As the owner of one data labeling company in Guizhou said, in an interview with the NY Times,
“We’re the construction workers in the digital world. Our job is to lay one brick after another. But we play an important role in A.I. Without us, they can’t build the skyscrapers.”
Well-known products like Taobao’s visual search (discussed in this very newsletter recently) are trained on data labeled in Alibaba’s warehouses in these rural areas.
For its part, Tencent is working on this giant bunker to store, process, and analyze user data from its ever-popular WeChat app:
China has often availed of a bigger workforce than other countries, of course.
It has also lagged behind the US in a number of key technological areas and is locked in an ongoing battle with Mr Trump’s administration.
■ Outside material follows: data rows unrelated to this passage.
Relaxed structures from a DFT study of SiC (P63mc); 4H polytype, in shear on (0001) along [1-100]

They can include metastable forms, forms that only their symmetry keeps from distorting, and reference structures, such as a clean host or a free molecule. Many lattices were held, and may come from another functional.

The crystal (SiC), relaxed in r2SCAN with its shear strain held at 1.4% and its other strains free:
{"group": "Cm", "cell": {"a": 5.328, "b": 3.077, "c": 10.075, "beta": 90.8}, "sites": [["C", "2a", 0.0003, 0, 0.3127], ["C", "2a", 0.0003, 0, 0.8127], ["C", "2a", 0.167, 0.5, 0.0621], ["C", "2a", 0.3338, 0, 0.5621], ["Si", "2a", 0.1663, 0.5, 0.2501], ["Si", "2a", 0.3331, 0, 0.7501], ["Si", "2a", 0.4997, 0.5, 0.0001], ["Si", "2a", 0.4997, 0.5, 0.5001]]}

The crystal (SiC), relaxed in r2SCAN with its shear strain held at 3.5% and its other strains free:
{"group": "Cm", "cell": {"a": 5.325, "b": 3.078, "c": 10.082, "beta": 92.0}, "sites": [["C", "2a", 0.0005, 0, 0.3127], ["C", "2a", 0.0009, 0, 0.8127], ["C", "2a", 0.1668, 0.5, 0.0621], ["C", "2a", 0.3351, 0, 0.5621], ["Si", "2a", 0.1654, 0.5, 0.2501], ["Si", "2a", 0.333, 0, 0.7501], ["Si", "2a", 0.4986, 0.5, 0.0001], ["Si", "2a", 0.4997, 0.5, 0.5001]]}

The crystal (SiC), relaxed in r2SCAN with its shear strain held at 7% and its other strains free:
{"group": "Cm", "cell": {"a": 5.315, "b": 3.081, "c": 10.108, "beta": 94.0}, "sites": [["C", "2a", 0.0007, 0, 0.3128], ["C", "2a", 0.0021, 0, 0.8129], ["C", "2a", 0.1655, 0.5, 0.0622], ["C", "2a", 0.3383, 0, 0.5623], ["Si", "2a", 0.0003, 0, 0.5], ["Si", "2a", 0.1633, 0.5, 0.2499], ["Si", "2a", 0.3335, 0, 0.7499], ["Si", "2a", 0.4963, 0.5, 0.9999]]}

The crystal (SiC), relaxed in r2SCAN with its shear strain held at 10.5% and its other strains free:
{"group": "Cm", "cell": {"a": 5.298, "b": 3.085, "c": 10.151, "beta": 95.98}, "sites": [["C", "2a", 0.0005, 0, 0.313], ["C", "2a", 0.004, 0, 0.813], ["C", "2a", 0.1625, 0.5, 0.0623], ["C", "2a", 0.3431, 0, 0.5627], ["Si", "2a", 0.0019, 0, 0.4999], ["Si", "2a", 0.1602, 0.5, 0.2497], ["Si", "2a", 0.3351, 0, 0.7498], ["Si", "2a", 0.4928, 0.5, 0.9996]]}

The crystal (SiC), relaxed in r2SCAN with its shear strain held at 14% and its other strains free:
{"group": "Cm", "cell": {"a": 5.276, "b": 3.092, "c": 10.206, "beta": 97.94}, "sites": [["C", "2a", 0.0003, 0, 0.3131], ["C", "2a", 0.006, 0, 0.8134], ["C", "2a", 0.1581, 0.5, 0.0625], ["C", "2a", 0.3492, 0, 0.563], ["Si", "2a", 0.0043, 0, 0.4998], ["Si", "2a", 0.1566, 0.5, 0.2495], ["Si", "2a", 0.3372, 0, 0.7494], ["Si", "2a", 0.4882, 0.5, 0.9993]]}

The crystal (SiC), relaxed in r2SCAN with its shear strain held at 17.5% and its other strains free:
{"group": "Cm", "cell": {"a": 5.253, "b": 3.098, "c": 10.271, "beta": 99.88}, "sites": [["C", "2a", 0.0093, 0, 0.8138], ["C", "2a", 0.152, 0.5, 0.0626], ["C", "2a", 0.357, 0, 0.5636], ["C", "2a", 0.4992, 0.5, 0.3133], ["Si", "2a", 0.0078, 0, 0.4997], ["Si", "2a", 0.1517, 0.5, 0.2492], ["Si", "2a", 0.3408, 0, 0.7493], ["Si", "2a", 0.4821, 0.5, 0.9985]]}

The crystal (SiC), relaxed in r2SCAN with its shear strain held at 21% and its other strains free:
{"group": "Cm", "cell": {"a": 5.225, "b": 3.105, "c": 10.348, "beta": 101.8}, "sites": [["C", "2a", 0.0016, 0, 0.6865], ["C", "2a", 0.1336, 0.5, 0.4356], ["C", "2a", 0.3561, 0, 0.9375], ["C", "2a", 0.4871, 0.5, 0.1855], ["Si", "2a", 0.0255, 0, 0.0022], ["Si", "2a", 0.1549, 0.5, 0.2509], ["Si", "2a", 0.3536, 0, 0.7513], ["Si", "2a", 0.4876, 0.5, 0.5004]]}

The crystal (SiC), relaxed in r2SCAN with its shear strain held at 24.5% and its other strains free:
{"group": "Cm", "cell": {"a": 5.203, "b": 3.108, "c": 10.43, "beta": 103.69}, "sites": [["C", "2a", 0.003, 0, 0.6863], ["C", "2a", 0.1235, 0.5, 0.4347], ["C", "2a", 0.3655, 0, 0.9377], ["C", "2a", 0.4817, 0.5, 0.1847], ["Si", "2a", 0.0352, 0, 0.0032], ["Si", "2a", 0.1493, 0.5, 0.2512], ["Si", "2a", 0.3594, 0, 0.752], ["Si", "2a", 0.4824, 0.5, 0.5003]]}

The crystal (SiC), relaxed in r2SCAN with its shear strain held at 28% and its other strains free:
{"group": "Cm", "cell": {"a": 5.183, "b": 3.108, "c": 10.408, "beta": 103.12}, "sites": [["C", "2a", 0.1782, 0, 0.5661], ["C", "2a", 0.2912, 0.5, 0.8163], ["C", "2a", 0.3182, 0, 0.3137], ["C", "2a", 0.4389, 0, 0.0626], ["Si", "2a", 0.0431, 0, 0.9958], ["Si", "2a", 0.1136, 0.5, 0.2477], ["Si", "2a", 0.391, 0, 0.7484], ["Si", "2a", 0.4757, 0, 0.4995]]}

The crystal (SiC), relaxed in r2SCAN with its shear strain held at 29.75% and its other strains free:
{"group": "Cm", "cell": {"a": 5.173, "b": 3.105, "c": 10.368, "beta": 102.12}, "sites": [["C", "2a", 0.1723, 0, 0.5665], ["C", "2a", 0.2867, 0.5, 0.8169], ["C", "2a", 0.3195, 0, 0.3137], ["C", "2a", 0.4455, 0, 0.0627], ["Si", "2a", 0.0505, 0, 0.9952], ["Si", "2a", 0.1171, 0.5, 0.2475], ["Si", "2a", 0.3862, 0, 0.7482], ["Si", "2a", 0.4721, 0, 0.4994]]}

The crystal (SiC), relaxed in r2SCAN with its shear strain held at 28.88% and its other strains free:
{"group": "Cm", "cell": {"a": 5.177, "b": 3.106, "c": 10.387, "beta": 102.61}, "sites": [["C", "2a", 0.1755, 0, 0.5662], ["C", "2a", 0.2864, 0.5, 0.8167], ["C", "2a", 0.3194, 0, 0.3136], ["C", "2a", 0.4434, 0, 0.0626], ["Si", "2a", 0.0486, 0, 0.9955], ["Si", "2a", 0.1159, 0.5, 0.2475], ["Si", "2a", 0.3867, 0, 0.7484], ["Si", "2a", 0.4741, 0, 0.4994]]}

The crystal (SiC), relaxed in r2SCAN with its shear strain held at 29.32% and its other strains free:
{"group": "Cm", "cell": {"a": 5.176, "b": 3.102, "c": 10.378, "beta": 102.37}, "sites": [["C", "2a", 0.1748, 0, 0.566], ["C", "2a", 0.2776, 0.5, 0.8169], ["C", "2a", 0.3221, 0, 0.3136], ["C", "2a", 0.448, 0, 0.0627], ["Si", "2a", 0.0542, 0, 0.9953], ["Si", "2a", 0.1194, 0.5, 0.2476], ["Si", "2a", 0.3797, 0, 0.7485], ["Si", "2a", 0.4742, 0, 0.4994]]}

The crystal (SiC), relaxed in PBEsol with its shear strain held at 1.4% and its other strains free:
{"group": "Cm", "cell": {"a": 5.334, "b": 3.08, "c": 10.083, "beta": 90.8}, "sites": [["C", "2a", 0.0003, 0, 0.3127], ["C", "2a", 0.0003, 0, 0.8127], ["C", "2a", 0.167, 0.5, 0.0621], ["C", "2a", 0.3339, 0, 0.5621], ["Si", "2a", 0.1662, 0.5, 0.2501], ["Si", "2a", 0.333, 0, 0.7501], ["Si", "2a", 0.4996, 0.5, 0.0001], ["Si", "2a", 0.4997, 0.5, 0.5001]]}

The crystal (SiC), relaxed in PBEsol with its shear strain held at 3.5% and its other strains free:
{"group": "Cm", "cell": {"a": 5.33, "b": 3.081, "c": 10.089, "beta": 92.0}, "sites": [["C", "2a", 0.0006, 0, 0.3127], ["C", "2a", 0.001, 0, 0.8127], ["C", "2a", 0.167, 0.5, 0.0621], ["C", "2a", 0.3353, 0, 0.5621], ["Si", "2a", 0.1652, 0.5, 0.2501], ["Si", "2a", 0.3328, 0, 0.7501], ["Si", "2a", 0.4986, 0.5, 0.0001], ["Si", "2a", 0.4996, 0.5, 0.5001]]}

The crystal (SiC), relaxed in PBEsol with its shear strain held at 7% and its other strains free:
{"group": "Cm", "cell": {"a": 5.319, "b": 3.084, "c": 10.116, "beta": 94.0}, "sites": [["C", "2a", 0.0009, 0, 0.3128], ["C", "2a", 0.0024, 0, 0.8129], ["C", "2a", 0.1657, 0.5, 0.0622], ["C", "2a", 0.3387, 0, 0.5623], ["Si", "2a", 0.0002, 0, 0.5], ["Si", "2a", 0.163, 0.5, 0.2499], ["Si", "2a", 0.3332, 0, 0.7499], ["Si", "2a", 0.496, 0.5, 0.9999]]}

The crystal (SiC), relaxed in PBEsol with its shear strain held at 10.5% and its other strains free:
{"group": "Cm", "cell": {"a": 5.301, "b": 3.089, "c": 10.156, "beta": 95.98}, "sites": [["C", "2a", 0.0007, 0, 0.313], ["C", "2a", 0.0045, 0, 0.8131], ["C", "2a", 0.1626, 0.5, 0.0623], ["C", "2a", 0.3438, 0, 0.5627], ["Si", "2a", 0.0018, 0, 0.4999], ["Si", "2a", 0.1597, 0.5, 0.2496], ["Si", "2a", 0.3348, 0, 0.7497], ["Si", "2a", 0.4921, 0.5, 0.9996]]}

The crystal (SiC), relaxed in PBEsol with its shear strain held at 14% and its other strains free:
{"group": "Cm", "cell": {"a": 5.278, "b": 3.095, "c": 10.212, "beta": 97.94}, "sites": [["C", "2a", 0.0005, 0, 0.3131], ["C", "2a", 0.0069, 0, 0.8134], ["C", "2a", 0.1581, 0.5, 0.0626], ["C", "2a", 0.3502, 0, 0.5632], ["Si", "2a", 0.0043, 0, 0.4997], ["Si", "2a", 0.1559, 0.5, 0.2494], ["Si", "2a", 0.337, 0, 0.7495], ["Si", "2a", 0.4871, 0.5, 0.9991]]}

The crystal (SiC), relaxed in PBEsol with its shear strain held at 17.5% and its other strains free:
{"group": "Cm", "cell": {"a": 5.25, "b": 3.103, "c": 10.275, "beta": 99.89}, "sites": [["C", "2a", 0.0001, 0, 0.3133], ["C", "2a", 0.0107, 0, 0.814], ["C", "2a", 0.151, 0.5, 0.0626], ["C", "2a", 0.3585, 0, 0.5639], ["Si", "2a", 0.0078, 0, 0.4997], ["Si", "2a", 0.151, 0.5, 0.2489], ["Si", "2a", 0.3409, 0, 0.7492], ["Si", "2a", 0.48, 0.5, 0.9984]]}

The crystal (SiC), relaxed in PBEsol with its shear strain held at 21% and its other strains free:
{"group": "Cm", "cell": {"a": 5.224, "b": 3.107, "c": 10.343, "beta": 101.81}, "sites": [["C", "2a", 0.0013, 0, 0.6865], ["C", "2a", 0.1317, 0.5, 0.4352], ["C", "2a", 0.3575, 0, 0.9375], ["C", "2a", 0.4841, 0.5, 0.1852], ["Si", "2a", 0.029, 0, 0.0026], ["Si", "2a", 0.1541, 0.5, 0.251], ["Si", "2a", 0.3549, 0, 0.7516], ["Si", "2a", 0.4874, 0.5, 0.5004]]}

The crystal (SiC), relaxed in PBEsol with its shear strain held at 24.5% and its other strains free:
{"group": "Cm", "cell": {"a": 5.199, "b": 3.11, "c": 10.419, "beta": 103.71}, "sites": [["C", "2a", 0.0031, 0, 0.6864], ["C", "2a", 0.1204, 0.5, 0.4343], ["C", "2a", 0.3679, 0, 0.9375], ["C", "2a", 0.477, 0.5, 0.1841], ["Si", "2a", 0.0404, 0, 0.0039], ["Si", "2a", 0.1477, 0.5, 0.2513], ["Si", "2a", 0.3618, 0, 0.7521], ["Si", "2a", 0.4816, 0.5, 0.5005]]}

The crystal (SiC), relaxed in PBEsol with its shear strain held at 28% and its other strains free:
{"group": "Cm", "cell": {"a": 5.177, "b": 3.103, "c": 10.383, "beta": 103.1}, "sites": [["C", "2a", 0.1754, 0, 0.5664], ["C", "2a", 0.2755, 0.5, 0.8179], ["C", "2a", 0.3219, 0, 0.3136], ["C", "2a", 0.447, 0, 0.0626], ["Si", "2a", 0.0553, 0, 0.9944], ["Si", "2a", 0.1194, 0.5, 0.2471], ["Si", "2a", 0.3804, 0, 0.7487], ["Si", "2a", 0.4752, 0, 0.4994]]}

The crystal (SiC), relaxed in RPBE with its shear strain held at 1.4% and its other strains free:
{"group": "Cm", "cell": {"a": 5.382, "b": 3.108, "c": 10.174, "beta": 90.8}, "sites": [["C", "2a", 0.0003, 0, 0.3127], ["C", "2a", 0.0003, 0, 0.8127], ["C", "2a", 0.167, 0.5, 0.0621], ["C", "2a", 0.3338, 0, 0.5621], ["Si", "2a", 0.1663, 0.5, 0.2501], ["Si", "2a", 0.333, 0, 0.7501], ["Si", "2a", 0.4996, 0.5, 0.0002], ["Si", "2a", 0.4997, 0.5, 0.5002]]}

The crystal (SiC), relaxed in RPBE with its shear strain held at 3.5% and its other strains free:
{"group": "Cm", "cell": {"a": 5.379, "b": 3.109, "c": 10.18, "beta": 92.0}, "sites": [["C", "2a", 0.0005, 0, 0.3127], ["C", "2a", 0.0009, 0, 0.8127], ["C", "2a", 0.1668, 0.5, 0.0621], ["C", "2a", 0.3352, 0, 0.5621], ["Si", "2a", 0.1653, 0.5, 0.2501], ["Si", "2a", 0.333, 0, 0.7501], ["Si", "2a", 0.4986, 0.5, 0.0001], ["Si", "2a", 0.4997, 0.5, 0.5001]]}

The crystal (SiC), relaxed in RPBE with its shear strain held at 7% and its other strains free:
{"group": "Cm", "cell": {"a": 5.368, "b": 3.111, "c": 10.208, "beta": 94.0}, "sites": [["C", "2a", 0.0007, 0, 0.3128], ["C", "2a", 0.0021, 0, 0.8128], ["C", "2a", 0.1656, 0.5, 0.0622], ["C", "2a", 0.3384, 0, 0.5623], ["Si", "2a", 0.0003, 0, 0.5], ["Si", "2a", 0.1633, 0.5, 0.2499], ["Si", "2a", 0.3334, 0, 0.7499], ["Si", "2a", 0.4963, 0.5, 0.9999]]}

The crystal (SiC), relaxed in RPBE with its shear strain held at 10.5% and its other strains free:
{"group": "Cm", "cell": {"a": 5.35, "b": 3.117, "c": 10.249, "beta": 95.98}, "sites": [["C", "2a", 0.0007, 0, 0.313], ["C", "2a", 0.0039, 0, 0.8131], ["C", "2a", 0.1626, 0.5, 0.0623], ["C", "2a", 0.3432, 0, 0.5626], ["Si", "2a", 0.0018, 0, 0.5], ["Si", "2a", 0.1602, 0.5, 0.2497], ["Si", "2a", 0.3349, 0, 0.7497], ["Si", "2a", 0.4927, 0.5, 0.9997]]}

The crystal (SiC), relaxed in RPBE with its shear strain held at 14% and its other strains free:
{"group": "Cm", "cell": {"a": 5.329, "b": 3.122, "c": 10.307, "beta": 97.94}, "sites": [["C", "2a", 0.0003, 0, 0.3131], ["C", "2a", 0.006, 0, 0.8133], ["C", "2a", 0.1584, 0.5, 0.0625], ["C", "2a", 0.3493, 0, 0.5631], ["Si", "2a", 0.0043, 0, 0.4997], ["Si", "2a", 0.1566, 0.5, 0.2495], ["Si", "2a", 0.3369, 0, 0.7496], ["Si", "2a", 0.4882, 0.5, 0.9992]]}

The crystal (SiC), relaxed in RPBE with its shear strain held at 17.5% and its other strains free:
{"group": "Cm", "cell": {"a": 5.304, "b": 3.128, "c": 10.371, "beta": 99.88}, "sites": [["C", "2a", 0.0094, 0, 0.8138], ["C", "2a", 0.1518, 0.5, 0.0625], ["C", "2a", 0.3573, 0, 0.5637], ["C", "2a", 0.4997, 0.5, 0.3133], ["Si", "2a", 0.0079, 0, 0.4998], ["Si", "2a", 0.1519, 0.5, 0.2491], ["Si", "2a", 0.3406, 0, 0.7493], ["Si", "2a", 0.4815, 0.5, 0.9985]]}

The crystal (SiC), relaxed in RPBE with its shear strain held at 21% and its other strains free:
{"group": "Cm", "cell": {"a": 5.275, "b": 3.135, "c": 10.448, "beta": 101.8}, "sites": [["C", "2a", 0.0015, 0, 0.6866], ["C", "2a", 0.1332, 0.5, 0.4353], ["C", "2a", 0.3564, 0, 0.9376], ["C", "2a", 0.4866, 0.5, 0.1855], ["Si", "2a", 0.0264, 0, 0.0023], ["Si", "2a", 0.1548, 0.5, 0.2509], ["Si", "2a", 0.3537, 0, 0.7515], ["Si", "2a", 0.4875, 0.5, 0.5003]]}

The US outsources this manual labor, for a number of reasons. It’s expensive to set up these facilities, train a workforce, and then pay them the pesky minimum wage, for one thing. Much easier to send the work somewhere cheaper, especially if the finished product (lots of labeled data) looks the same either way.
China may be able to turn its erstwhile weaknesses into strengths. Rural areas like Guizhou remain under-developed; data labeling companies bring much-needed jobs and relatively healthy salaries. These salaries pale in comparison to those offered in major cities like Beijing, which provides a further benefit to the tech companies too.
China has skipped some generations of technological development altogether, giving it a head-start on the next big things. Contactless credit cards never really took off there, and they have moved on to smartphone payments. In the West, the incentive to move from contactless card to smartphone payment is much less appealing.
The same applies to autonomous cars; Chinese companies have shifted their focus to building driverless machines after failing to make a serious dent in the global, human-piloted car market.
This latest stage in China’s development only really poses a threat to the American tech giants if Chinese scientists learn to develop more sophisticated microprocessors in the process.
As The Economist reported this week, China is still playing catch-up in a crucial industry that will be worth $575bn by 2022.
While data labeling may seem like a lugubrious, monotonous task with only one useful purpose, it has a role to play at this macro level too.
By taking ownership of the machine learning supply chain from beginning to end, Chinese AI scientists remain close to the inner workings of these intricate, at times opaque, systems.
The sheer weight of numbers in the Chinese workforce will play a vital role in developing the precious commodity of Intellectual Property.